Dr. Amita: I think it's human nature. I think it's one of these things like I have this great ability, I have to get the best deal. If I find out that somebody got a better deal than me then what have I done? I've wasted my points. That took so much effort. I could have done this. I could have done that. It could have been better this way or that way. It really comes down to I think a couple of things.
One is what I say in my own coaching business over and over again so I feel like I've repeated myself so many times, which is being you, right? Like being authentic to you. Like we said earlier, what works best for you and your family. I had this exact same situation. I put out on the group like a few months ago about going to, well, I guess it was six months, more than six months ago now.
Going to Europe, flying business class. I wanted to take my kids, but I didn't want them to be in business class. I was like it's fine because they're not old enough, quite old enough to be back there by themselves, etc. Collecting Avios points, well Chase points and then transferring them to Avios. Maximizing on PTO, that was the other thing.
So I wanted to fly right after the school ended, which is like May 25th so we could maximize Memorial Day and have one extra day off, right? But of course, couldn't get that day. I had to fly from Houston. It was a Houston London direct. I didn't even want to go to London. I wanted to go to Dublin. I mean, it's a whole like thing in your head. I would be telling my husband this whole like story. He's like dude, I don't care. I don't know. You've made up this whole story in your head about what you need to do with your points and what day you have to travel.
I think we do this in many scenarios, which is tell ourselves the story. I think just backing up like a moment and then feeling the feelings of. Here's what happened. Actually, in the end, I spent more points than I thought it was going to, and ended up going after Memorial Day and flying to London and not even directly to Dublin. So I had to take my kids to London, which is fine. I wasted those two days that I could have spent in in Ireland in my mind.

WORK REQUEST:
According to the travel points conversation, which city did Dr. Amita want to fly to instead of London?

DATA TO EXAMINE:
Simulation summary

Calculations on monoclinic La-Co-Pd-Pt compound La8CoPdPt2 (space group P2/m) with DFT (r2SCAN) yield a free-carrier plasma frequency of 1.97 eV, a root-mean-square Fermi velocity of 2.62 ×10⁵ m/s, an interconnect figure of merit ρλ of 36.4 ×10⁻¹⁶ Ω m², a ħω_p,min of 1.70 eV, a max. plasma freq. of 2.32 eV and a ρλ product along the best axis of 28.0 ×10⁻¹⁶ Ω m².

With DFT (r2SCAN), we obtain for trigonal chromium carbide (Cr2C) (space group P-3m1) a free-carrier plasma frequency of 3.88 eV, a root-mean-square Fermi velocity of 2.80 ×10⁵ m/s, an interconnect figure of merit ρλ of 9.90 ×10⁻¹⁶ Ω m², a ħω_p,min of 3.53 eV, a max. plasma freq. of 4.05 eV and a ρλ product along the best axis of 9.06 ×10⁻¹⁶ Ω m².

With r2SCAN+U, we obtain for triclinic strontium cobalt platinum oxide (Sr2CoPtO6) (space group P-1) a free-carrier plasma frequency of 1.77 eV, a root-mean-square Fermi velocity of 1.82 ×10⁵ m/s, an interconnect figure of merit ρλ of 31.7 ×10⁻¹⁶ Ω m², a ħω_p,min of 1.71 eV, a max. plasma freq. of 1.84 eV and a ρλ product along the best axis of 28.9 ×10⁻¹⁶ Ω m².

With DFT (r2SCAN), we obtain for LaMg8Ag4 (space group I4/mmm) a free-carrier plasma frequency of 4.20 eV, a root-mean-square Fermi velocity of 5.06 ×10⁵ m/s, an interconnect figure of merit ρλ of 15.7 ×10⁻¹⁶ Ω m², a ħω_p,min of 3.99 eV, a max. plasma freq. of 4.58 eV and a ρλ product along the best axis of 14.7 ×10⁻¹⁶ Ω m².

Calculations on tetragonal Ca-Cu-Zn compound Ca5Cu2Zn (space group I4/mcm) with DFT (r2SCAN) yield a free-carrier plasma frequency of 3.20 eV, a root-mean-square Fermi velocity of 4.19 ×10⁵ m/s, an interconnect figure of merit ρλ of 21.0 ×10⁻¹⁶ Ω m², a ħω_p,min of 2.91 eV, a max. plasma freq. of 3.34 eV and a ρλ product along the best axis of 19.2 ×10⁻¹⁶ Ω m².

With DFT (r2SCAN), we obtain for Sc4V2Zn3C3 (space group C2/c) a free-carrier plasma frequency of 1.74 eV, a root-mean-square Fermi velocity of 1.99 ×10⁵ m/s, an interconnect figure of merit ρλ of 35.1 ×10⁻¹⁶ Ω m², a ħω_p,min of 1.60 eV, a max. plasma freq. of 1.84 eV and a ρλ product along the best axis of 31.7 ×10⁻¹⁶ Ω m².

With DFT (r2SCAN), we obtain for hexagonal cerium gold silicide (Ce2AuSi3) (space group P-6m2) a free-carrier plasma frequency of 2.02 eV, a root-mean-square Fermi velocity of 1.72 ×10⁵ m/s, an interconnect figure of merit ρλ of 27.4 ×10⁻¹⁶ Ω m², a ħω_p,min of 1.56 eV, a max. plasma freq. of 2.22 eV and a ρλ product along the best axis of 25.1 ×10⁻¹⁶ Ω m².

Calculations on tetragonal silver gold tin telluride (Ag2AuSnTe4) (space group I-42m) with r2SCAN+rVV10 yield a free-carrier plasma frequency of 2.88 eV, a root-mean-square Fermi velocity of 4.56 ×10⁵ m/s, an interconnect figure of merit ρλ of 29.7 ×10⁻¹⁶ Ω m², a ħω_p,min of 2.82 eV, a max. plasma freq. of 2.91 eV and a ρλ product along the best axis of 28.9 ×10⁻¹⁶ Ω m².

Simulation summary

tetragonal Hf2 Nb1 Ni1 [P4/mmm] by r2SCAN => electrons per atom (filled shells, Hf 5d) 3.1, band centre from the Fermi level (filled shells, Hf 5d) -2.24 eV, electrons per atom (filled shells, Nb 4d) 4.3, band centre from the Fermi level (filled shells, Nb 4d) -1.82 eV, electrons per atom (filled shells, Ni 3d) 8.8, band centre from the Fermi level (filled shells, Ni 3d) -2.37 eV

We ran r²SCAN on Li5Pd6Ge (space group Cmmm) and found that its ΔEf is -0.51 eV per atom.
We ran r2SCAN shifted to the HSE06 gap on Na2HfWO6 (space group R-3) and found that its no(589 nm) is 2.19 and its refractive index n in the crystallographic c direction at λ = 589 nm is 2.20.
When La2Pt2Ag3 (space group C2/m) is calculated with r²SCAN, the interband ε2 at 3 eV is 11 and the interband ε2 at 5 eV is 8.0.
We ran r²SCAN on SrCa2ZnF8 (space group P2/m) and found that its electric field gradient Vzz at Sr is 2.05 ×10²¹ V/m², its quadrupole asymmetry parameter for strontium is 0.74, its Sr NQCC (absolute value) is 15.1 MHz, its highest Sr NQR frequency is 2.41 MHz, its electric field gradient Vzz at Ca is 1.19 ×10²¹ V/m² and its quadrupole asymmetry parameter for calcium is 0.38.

---

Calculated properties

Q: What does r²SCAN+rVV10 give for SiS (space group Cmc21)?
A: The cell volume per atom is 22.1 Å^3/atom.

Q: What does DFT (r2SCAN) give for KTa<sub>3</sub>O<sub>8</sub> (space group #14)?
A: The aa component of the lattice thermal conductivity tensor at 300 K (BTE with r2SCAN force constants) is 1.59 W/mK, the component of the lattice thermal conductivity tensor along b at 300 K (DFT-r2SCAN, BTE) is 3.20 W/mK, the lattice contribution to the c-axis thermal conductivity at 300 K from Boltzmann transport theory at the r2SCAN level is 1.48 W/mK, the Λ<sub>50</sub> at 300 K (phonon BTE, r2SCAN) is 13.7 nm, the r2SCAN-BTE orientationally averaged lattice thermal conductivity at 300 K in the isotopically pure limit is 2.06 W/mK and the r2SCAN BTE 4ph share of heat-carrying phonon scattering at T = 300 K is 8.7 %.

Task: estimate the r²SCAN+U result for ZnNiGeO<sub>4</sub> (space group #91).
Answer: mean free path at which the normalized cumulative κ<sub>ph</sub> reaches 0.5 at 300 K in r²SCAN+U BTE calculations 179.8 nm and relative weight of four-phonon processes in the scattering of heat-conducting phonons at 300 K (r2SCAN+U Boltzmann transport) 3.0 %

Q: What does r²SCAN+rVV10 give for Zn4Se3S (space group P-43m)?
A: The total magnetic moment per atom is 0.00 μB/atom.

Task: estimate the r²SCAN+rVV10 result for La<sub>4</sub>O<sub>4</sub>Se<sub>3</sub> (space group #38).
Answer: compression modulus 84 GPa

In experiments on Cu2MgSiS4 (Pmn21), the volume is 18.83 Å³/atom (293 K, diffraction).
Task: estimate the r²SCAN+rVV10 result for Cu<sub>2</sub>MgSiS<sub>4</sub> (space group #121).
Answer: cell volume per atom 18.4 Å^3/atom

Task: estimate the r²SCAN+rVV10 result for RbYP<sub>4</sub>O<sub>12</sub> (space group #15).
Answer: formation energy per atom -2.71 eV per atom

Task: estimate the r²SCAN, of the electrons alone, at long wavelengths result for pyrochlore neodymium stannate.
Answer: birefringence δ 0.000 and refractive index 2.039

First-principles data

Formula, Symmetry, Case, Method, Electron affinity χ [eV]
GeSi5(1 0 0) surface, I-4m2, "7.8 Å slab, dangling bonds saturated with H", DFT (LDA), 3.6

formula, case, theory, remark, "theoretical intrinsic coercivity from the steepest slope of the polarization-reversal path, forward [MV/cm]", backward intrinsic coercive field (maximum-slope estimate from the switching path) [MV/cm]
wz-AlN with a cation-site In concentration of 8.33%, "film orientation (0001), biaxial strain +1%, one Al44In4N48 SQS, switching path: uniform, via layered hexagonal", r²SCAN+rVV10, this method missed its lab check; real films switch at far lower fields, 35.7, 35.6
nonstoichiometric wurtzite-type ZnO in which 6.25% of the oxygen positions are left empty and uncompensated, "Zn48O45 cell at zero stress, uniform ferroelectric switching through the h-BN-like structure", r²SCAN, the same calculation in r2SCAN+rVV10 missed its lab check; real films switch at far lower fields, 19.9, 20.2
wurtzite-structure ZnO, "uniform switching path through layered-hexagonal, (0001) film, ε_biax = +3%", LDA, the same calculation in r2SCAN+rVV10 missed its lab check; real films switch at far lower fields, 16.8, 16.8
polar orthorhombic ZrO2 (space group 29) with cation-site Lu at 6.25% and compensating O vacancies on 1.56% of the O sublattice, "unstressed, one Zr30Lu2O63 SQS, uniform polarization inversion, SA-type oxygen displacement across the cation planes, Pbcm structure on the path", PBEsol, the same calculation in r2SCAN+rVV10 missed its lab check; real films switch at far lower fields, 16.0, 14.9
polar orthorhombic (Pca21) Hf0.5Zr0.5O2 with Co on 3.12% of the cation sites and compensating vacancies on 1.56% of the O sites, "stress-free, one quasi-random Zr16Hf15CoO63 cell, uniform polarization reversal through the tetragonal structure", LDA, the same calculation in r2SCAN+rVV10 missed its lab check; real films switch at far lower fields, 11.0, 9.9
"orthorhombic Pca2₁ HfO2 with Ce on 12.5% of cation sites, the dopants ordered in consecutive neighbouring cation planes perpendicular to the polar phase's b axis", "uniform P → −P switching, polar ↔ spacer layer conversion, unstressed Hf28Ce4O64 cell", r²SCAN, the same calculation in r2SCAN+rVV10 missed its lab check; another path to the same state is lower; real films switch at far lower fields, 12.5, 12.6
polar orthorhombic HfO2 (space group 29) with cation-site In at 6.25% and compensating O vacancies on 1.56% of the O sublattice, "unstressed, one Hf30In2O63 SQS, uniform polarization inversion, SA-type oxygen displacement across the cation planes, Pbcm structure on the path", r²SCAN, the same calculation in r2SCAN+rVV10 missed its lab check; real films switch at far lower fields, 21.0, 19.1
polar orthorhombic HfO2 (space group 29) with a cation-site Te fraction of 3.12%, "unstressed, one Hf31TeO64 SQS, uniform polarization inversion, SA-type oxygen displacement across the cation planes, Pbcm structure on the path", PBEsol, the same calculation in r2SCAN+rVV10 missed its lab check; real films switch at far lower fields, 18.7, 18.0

RESPONSE BELOW:
Dublin